*ACTION ITEM*
Using the article on the New Testament use of the Old Testament, explain in one to three sentences why the ISPA meaning of an Old Testament passage did not exist for man until the time of the New Testament citation.

*PASSAGE SHOWN*
+-------+
The New Testament Use of the Old Testament -- By: Robert L. Thomas

Journal: Masters Seminary Journal
Volume: TMSJ 13:1 (Spring 2002)
Article: The New Testament Use of the Old Testament
Author: Robert L. Thomas


The New Testament Use
of the Old Testament

Robert L. Thomas

Professor of New Testament

When interpreting the OT and NT, each in light of the single, grammatical-historical meaning of a passage, two kinds of NT uses of the OT surface, one in which the NT writer observes the grammatical-historical sense of the OT passage and the other in which the NT writer goes beyond the grammatical-historical sense in his use of an OT passage. Inspired sensus plenior application (ISPA) designates the latter usage. Numerous passages illustrate each type of NT use of the OT. The ISPA type of usage does not grant contemporary interpreters the right to copy the methodology of NT writers, nor does it violate the principle of single meaning. The ISPA meaning of the OT passage did not exist for man until the time of the NT citation, being occasioned by Israel’s rejection of her Messiah at His first advent. The ISPA approach approximates that advocated by Walton more closely than other explanations of the NT use of the OT.Fulfillment terminology in the NT is appropriate only for events that literally fulfil events predicted in the OT.

An earlier article, “The Principle of Single Meaning,” elaborated on an important hermeneutical maxim.1 That discussion raised the important issue of the NT use of the OT in instances where the NT writer went beyond the grammatical-historical meaning of an OT passage and assigned it an additional meaning in connection with his NT context. As a follow-up to that discussion, this essay will apply the principle of single meaning exactingly to a discussion of the NT use of the OT.
+-------+
*MATERIAL PROVIDED*
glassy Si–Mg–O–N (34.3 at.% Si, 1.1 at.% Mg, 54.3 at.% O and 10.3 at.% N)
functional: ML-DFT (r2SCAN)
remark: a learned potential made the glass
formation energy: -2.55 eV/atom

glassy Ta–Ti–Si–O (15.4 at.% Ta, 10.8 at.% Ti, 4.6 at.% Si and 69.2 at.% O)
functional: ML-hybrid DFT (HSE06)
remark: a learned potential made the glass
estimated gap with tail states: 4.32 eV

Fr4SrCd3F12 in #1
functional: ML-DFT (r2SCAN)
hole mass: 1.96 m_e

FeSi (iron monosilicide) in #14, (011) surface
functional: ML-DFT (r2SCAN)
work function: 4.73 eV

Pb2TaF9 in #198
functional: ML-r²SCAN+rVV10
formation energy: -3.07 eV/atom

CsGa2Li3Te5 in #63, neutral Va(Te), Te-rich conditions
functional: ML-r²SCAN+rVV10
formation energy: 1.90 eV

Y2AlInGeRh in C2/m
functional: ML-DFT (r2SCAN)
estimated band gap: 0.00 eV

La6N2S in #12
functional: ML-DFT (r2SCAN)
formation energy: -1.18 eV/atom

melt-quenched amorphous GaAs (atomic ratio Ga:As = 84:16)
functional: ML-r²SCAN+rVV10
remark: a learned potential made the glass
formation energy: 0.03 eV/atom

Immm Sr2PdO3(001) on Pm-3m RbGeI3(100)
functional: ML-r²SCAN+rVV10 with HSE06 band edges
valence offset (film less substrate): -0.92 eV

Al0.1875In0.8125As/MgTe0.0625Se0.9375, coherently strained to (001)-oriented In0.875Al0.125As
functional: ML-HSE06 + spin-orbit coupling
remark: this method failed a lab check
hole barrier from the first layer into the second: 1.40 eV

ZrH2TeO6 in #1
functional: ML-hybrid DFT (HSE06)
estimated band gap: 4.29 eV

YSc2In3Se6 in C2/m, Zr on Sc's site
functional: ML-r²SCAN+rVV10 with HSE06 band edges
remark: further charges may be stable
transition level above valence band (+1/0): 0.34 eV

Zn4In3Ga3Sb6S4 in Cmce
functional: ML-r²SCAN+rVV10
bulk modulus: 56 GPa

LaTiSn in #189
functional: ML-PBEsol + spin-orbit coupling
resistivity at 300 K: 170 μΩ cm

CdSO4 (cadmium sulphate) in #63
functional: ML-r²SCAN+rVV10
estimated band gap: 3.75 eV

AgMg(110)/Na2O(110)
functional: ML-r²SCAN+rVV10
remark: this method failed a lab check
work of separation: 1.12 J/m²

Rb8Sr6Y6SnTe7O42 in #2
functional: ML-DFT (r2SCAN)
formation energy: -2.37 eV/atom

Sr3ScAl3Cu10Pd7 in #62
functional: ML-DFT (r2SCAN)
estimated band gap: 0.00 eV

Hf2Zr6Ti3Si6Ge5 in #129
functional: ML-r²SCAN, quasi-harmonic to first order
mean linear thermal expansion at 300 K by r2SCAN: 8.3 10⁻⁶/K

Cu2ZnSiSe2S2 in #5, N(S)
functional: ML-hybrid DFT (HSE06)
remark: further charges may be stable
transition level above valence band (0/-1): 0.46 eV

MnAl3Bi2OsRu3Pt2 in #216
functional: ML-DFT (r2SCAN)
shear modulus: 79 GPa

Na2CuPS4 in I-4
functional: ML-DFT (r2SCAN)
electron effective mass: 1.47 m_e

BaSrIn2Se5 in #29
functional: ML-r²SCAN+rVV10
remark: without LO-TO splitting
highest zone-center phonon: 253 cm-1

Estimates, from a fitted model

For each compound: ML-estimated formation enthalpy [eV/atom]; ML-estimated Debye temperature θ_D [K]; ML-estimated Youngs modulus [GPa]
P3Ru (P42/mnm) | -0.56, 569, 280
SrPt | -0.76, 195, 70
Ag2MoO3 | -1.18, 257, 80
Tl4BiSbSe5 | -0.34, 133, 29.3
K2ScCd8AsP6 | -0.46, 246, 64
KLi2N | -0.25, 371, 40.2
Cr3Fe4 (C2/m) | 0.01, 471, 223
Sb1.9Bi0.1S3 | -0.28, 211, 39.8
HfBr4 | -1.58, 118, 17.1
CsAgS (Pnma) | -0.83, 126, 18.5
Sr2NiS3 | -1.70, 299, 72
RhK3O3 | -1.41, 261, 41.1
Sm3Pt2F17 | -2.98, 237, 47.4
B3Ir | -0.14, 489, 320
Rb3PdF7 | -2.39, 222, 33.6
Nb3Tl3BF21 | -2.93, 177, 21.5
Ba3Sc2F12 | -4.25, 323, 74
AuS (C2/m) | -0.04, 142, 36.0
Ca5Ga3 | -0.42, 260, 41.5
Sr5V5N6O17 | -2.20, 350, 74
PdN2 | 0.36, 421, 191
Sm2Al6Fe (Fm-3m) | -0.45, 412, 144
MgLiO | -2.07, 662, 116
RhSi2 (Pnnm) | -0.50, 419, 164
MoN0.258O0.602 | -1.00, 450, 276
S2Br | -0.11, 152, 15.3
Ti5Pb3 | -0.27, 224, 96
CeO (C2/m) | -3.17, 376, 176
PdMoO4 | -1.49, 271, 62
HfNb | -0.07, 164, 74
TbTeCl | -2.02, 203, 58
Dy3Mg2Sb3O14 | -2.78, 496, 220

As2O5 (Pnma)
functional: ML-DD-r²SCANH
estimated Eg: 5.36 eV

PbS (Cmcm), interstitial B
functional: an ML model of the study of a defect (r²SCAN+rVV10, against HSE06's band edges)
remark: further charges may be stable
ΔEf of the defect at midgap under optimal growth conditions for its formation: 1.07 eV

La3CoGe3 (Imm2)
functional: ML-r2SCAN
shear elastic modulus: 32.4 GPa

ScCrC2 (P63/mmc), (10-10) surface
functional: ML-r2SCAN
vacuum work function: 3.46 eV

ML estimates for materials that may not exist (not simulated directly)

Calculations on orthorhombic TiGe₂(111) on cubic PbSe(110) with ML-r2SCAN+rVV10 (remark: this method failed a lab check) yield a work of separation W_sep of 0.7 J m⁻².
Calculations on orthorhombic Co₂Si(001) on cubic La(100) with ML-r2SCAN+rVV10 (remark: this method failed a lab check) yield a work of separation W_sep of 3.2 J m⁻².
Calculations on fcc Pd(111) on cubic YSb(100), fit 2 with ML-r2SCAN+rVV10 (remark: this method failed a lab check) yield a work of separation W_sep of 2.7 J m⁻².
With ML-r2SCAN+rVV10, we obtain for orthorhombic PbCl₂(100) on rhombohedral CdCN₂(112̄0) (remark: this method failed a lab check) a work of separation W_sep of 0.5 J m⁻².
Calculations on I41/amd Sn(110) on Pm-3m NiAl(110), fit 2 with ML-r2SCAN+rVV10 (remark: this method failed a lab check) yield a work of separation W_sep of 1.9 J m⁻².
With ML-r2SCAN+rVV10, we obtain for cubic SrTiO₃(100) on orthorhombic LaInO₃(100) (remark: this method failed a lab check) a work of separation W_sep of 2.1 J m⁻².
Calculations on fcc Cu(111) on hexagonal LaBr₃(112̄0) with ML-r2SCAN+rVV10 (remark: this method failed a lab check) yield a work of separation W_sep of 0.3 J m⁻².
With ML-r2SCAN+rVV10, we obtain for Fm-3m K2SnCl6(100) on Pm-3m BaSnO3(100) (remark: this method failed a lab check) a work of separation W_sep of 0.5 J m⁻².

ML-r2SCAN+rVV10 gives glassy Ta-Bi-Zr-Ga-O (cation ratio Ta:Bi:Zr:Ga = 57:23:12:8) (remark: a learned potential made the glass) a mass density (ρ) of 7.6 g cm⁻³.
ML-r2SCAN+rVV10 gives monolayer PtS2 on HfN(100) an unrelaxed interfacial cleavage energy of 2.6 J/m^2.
+-------+
*ANSWER BOX*
The ISPA meaning did not exist for man until the New Testament citation because it was occasioned by Israel's rejection of her Messiah at His first advent.